[Goal of the exercise]
Would you transcribe word for word every line from the one containing "In2CuGa3O6 (indium copper" to the end of the data, both ends included, and leave out the rest?

Stored data entries:
********************

Calculated properties

FrK3I4 (francium potassium iodide) [Cmmm] by DD-RSH-CAM => calculated band-gap energy 6.31 eV
MgAl2SnO6 (magnesium aluminum tin oxide) [R3], +1.5% biaxial strain in the (0001) plane by DFT (r2SCAN) => calculated band-gap energy 3.90 eV
Ni-Ag-Bi compound Ni3Ag2Bi [P-6m2] by HISS => calculated band-gap energy 0.00 eV
Al3GaN3P [Cm], +3% biaxial strain in the (010) plane by HISS (remark: doubtful) => calculated band-gap energy 0.41 eV
chalcopyrite InCuSe2 by hybrid DFT (HSE06) => calculated band-gap energy 0.76 eV; vs expt.: band gap = 1.0 eV (chalcopyrite, direct)
FrGaO2 (francium gallium oxide) [I-42d], -3.6% biaxial strain in the (001) plane by HSE12 => calculated band-gap energy 5.10 eV
Sc2SSe2 [R-3m] by HSE06+D3 => calculated band-gap energy 1.98 eV
rutile SnO2 [P4_2/mnm], +2.4% biaxial strain in the (110) plane by hybrid DFT (HSE06) => calculated band-gap energy 2.35 eV; vs expt.: unstrained SnO2 (tetragonal, P42/mnm): band gap = 3.6 eV
ordered Ga0.25Al0.75Sb [P-4m2] by evGW0@PBEsol => calculated band-gap energy 1.45 eV
MgRbAsBr6 [P312] by DFT-LDA => calculated band-gap energy 3.06 eV
KPtO6I [P312], +0.75% biaxial strain in the (11-20) plane by r2SCAN0 => calculated band-gap energy 4.86 eV
ordered CsLaZn0.5Cd0.5Te3 [Amm2] by DFT (r2SCAN) => calculated band-gap energy 2.07 eV
Zn2HgCdMg2Te6 [P2] by DFT-LDA => calculated band-gap energy 0.18 eV
KYSe2 (potassium yttrium selenide) [R-3m] by hybrid DFT (HSE06) => calculated band-gap energy 2.82 eV
NbWB (niobium tungsten boride) [Cmcm] by WC => calculated band-gap energy 0.00 eV
AlIn5As2Sb4 [P3m1], +1% biaxial strain in the (0001) plane by B3PW91 => calculated band-gap energy 0.43 eV
Mg-Zr-Sn compound MgZr2Sn [P4/mmm] by DFT (r2SCAN) => calculated band-gap energy 0.00 eV
NaCl-type MgSe, at 3 GPa by TASK => calculated band-gap energy 4.18 eV; vs expt.: MgSe (zinc blende, F-43m) at ambient pressure: band gap = 4.05 eV (300 K)
Pb2Bi2STe4 [R3m] by PBE0 => calculated band-gap energy 1.07 eV
Mg2GaSi [Amm2] by r2SCAN+SOC => calculated band-gap energy 0.00 eV
CdZn2O3 (cadmium zinc oxide) [P6_3mc] by DD-r2SCANH => calculated band-gap energy 2.03 eV
Zr-Nb-Al compound ZrNbAl [P6_3/mmc] by hybrid DFT (HSE06) => calculated band-gap energy 0.00 eV
AlBAs2 [P-4m2], +1.6% uniaxial strain along [001] by TPSSh => calculated band-gap energy 1.17 eV
Cd2NF [I4_1/amd] by hybrid DFT (HSE06) => calculated band-gap energy 0.00 eV; vs expt.: Cd2NF (alloy, Fm-3m): optical gap = 2.48 eV (298 K, UV-vis diffuse reflectance)
Ti-Cu-Sn compound TiCu2Sn [I4/mmm], on the lattice of TiPd2Sn by HISS => calculated band-gap energy 0.00 eV
Ti-Zr-Mo compound Ti2ZrMo2 [R-3m] by DFT-LDA => calculated band-gap energy 0.00 eV
In2CuGa3O6 (indium copper gallium oxide) [C2/m], +3% biaxial strain in the (001) plane, other dimensions held by DFT-LDA => calculated band-gap energy 0.00 eV
MgHg2S3 (magnesium mercury sulfide) [Cc], +2.4% uniaxial strain along [010] by WC => calculated band-gap energy 0.68 eV
KLiTe (potassium lithium telluride) [P4/nmm] by rSCAN => calculated band-gap energy 3.01 eV
Ti-Ru-Al compound Ti4Ru3Al [Pmmm] by HSE12s+SOC => calculated band-gap energy 0.00 eV
Ge2As2Te5 [P-3m1], -0.75% uniaxial strain along [11-20] by CAM-B3LYP => calculated band-gap energy 2.37 eV
CsCl-type ZnY, at 1 GPa by LDA+SOC => calculated band-gap energy 0.00 eV; vs expt.: ZnY (Pm-3m) at ambient pressure: band gap = 0 eV (a metal, no gap)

********************

[Solution]
In2CuGa3O6 (indium copper gallium oxide) [C2/m], +3% biaxial strain in the (001) plane, other dimensions held by DFT-LDA => calculated band-gap energy 0.00 eV
MgHg2S3 (magnesium mercury sulfide) [Cc], +2.4% uniaxial strain along [010] by WC => calculated band-gap energy 0.68 eV
KLiTe (potassium lithium telluride) [P4/nmm] by rSCAN => calculated band-gap energy 3.01 eV
Ti-Ru-Al compound Ti4Ru3Al [Pmmm] by HSE12s+SOC => calculated band-gap energy 0.00 eV
Ge2As2Te5 [P-3m1], -0.75% uniaxial strain along [11-20] by CAM-B3LYP => calculated band-gap energy 2.37 eV
CsCl-type ZnY, at 1 GPa by LDA+SOC => calculated band-gap energy 0.00 eV; vs expt.: ZnY (Pm-3m) at ambient pressure: band gap = 0 eV (a metal, no gap)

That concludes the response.